[Task statement] Nothing other than an exact copy of the lines from the one containing "V2MoO8 [Cmm2, no." through the last line of the listing below should be written.
——————
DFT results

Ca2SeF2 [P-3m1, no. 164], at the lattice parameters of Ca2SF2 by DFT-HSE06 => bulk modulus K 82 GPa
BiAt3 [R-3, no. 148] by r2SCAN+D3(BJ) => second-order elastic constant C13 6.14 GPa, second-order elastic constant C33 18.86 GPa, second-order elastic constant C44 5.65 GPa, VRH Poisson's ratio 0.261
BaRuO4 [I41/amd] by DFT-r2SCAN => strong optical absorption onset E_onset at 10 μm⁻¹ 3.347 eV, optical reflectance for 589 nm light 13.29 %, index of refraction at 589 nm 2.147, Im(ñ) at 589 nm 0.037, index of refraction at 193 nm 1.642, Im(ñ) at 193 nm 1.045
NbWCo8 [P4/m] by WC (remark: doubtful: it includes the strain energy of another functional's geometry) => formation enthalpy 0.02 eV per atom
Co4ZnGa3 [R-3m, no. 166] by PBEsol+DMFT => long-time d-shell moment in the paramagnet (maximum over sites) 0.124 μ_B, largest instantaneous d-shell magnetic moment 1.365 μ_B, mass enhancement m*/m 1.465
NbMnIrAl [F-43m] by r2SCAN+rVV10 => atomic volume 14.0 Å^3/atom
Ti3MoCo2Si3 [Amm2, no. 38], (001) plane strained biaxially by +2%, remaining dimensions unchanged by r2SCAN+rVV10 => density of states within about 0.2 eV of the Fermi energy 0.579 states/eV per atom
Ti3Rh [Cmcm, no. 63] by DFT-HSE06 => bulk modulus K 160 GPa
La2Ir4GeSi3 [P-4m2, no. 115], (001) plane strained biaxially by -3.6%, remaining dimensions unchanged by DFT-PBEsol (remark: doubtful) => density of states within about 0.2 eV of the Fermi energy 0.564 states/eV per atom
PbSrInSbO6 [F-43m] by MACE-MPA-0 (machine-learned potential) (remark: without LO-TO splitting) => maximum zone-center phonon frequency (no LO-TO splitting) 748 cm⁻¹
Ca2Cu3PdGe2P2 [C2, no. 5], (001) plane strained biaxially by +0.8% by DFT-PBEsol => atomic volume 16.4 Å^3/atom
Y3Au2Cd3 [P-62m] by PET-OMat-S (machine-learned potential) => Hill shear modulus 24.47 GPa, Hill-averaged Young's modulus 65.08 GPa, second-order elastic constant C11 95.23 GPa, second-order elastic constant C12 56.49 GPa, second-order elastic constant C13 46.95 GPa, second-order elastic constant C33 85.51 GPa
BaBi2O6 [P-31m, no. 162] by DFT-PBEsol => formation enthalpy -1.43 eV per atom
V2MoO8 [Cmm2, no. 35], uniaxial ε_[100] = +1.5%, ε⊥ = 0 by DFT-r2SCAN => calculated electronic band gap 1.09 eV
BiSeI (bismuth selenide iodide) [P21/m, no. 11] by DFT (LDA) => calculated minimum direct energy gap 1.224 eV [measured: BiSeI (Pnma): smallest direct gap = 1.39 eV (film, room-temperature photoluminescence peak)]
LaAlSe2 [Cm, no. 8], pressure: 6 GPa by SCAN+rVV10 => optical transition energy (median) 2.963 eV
——————
[Written solution]
V2MoO8 [Cmm2, no. 35], uniaxial ε_[100] = +1.5%, ε⊥ = 0 by DFT-r2SCAN => calculated electronic band gap 1.09 eV
BiSeI (bismuth selenide iodide) [P21/m, no. 11] by DFT (LDA) => calculated minimum direct energy gap 1.224 eV [measured: BiSeI (Pnma): smallest direct gap = 1.39 eV (film, room-temperature photoluminescence peak)]
LaAlSe2 [Cm, no. 8], pressure: 6 GPa by SCAN+rVV10 => optical transition energy (median) 2.963 eV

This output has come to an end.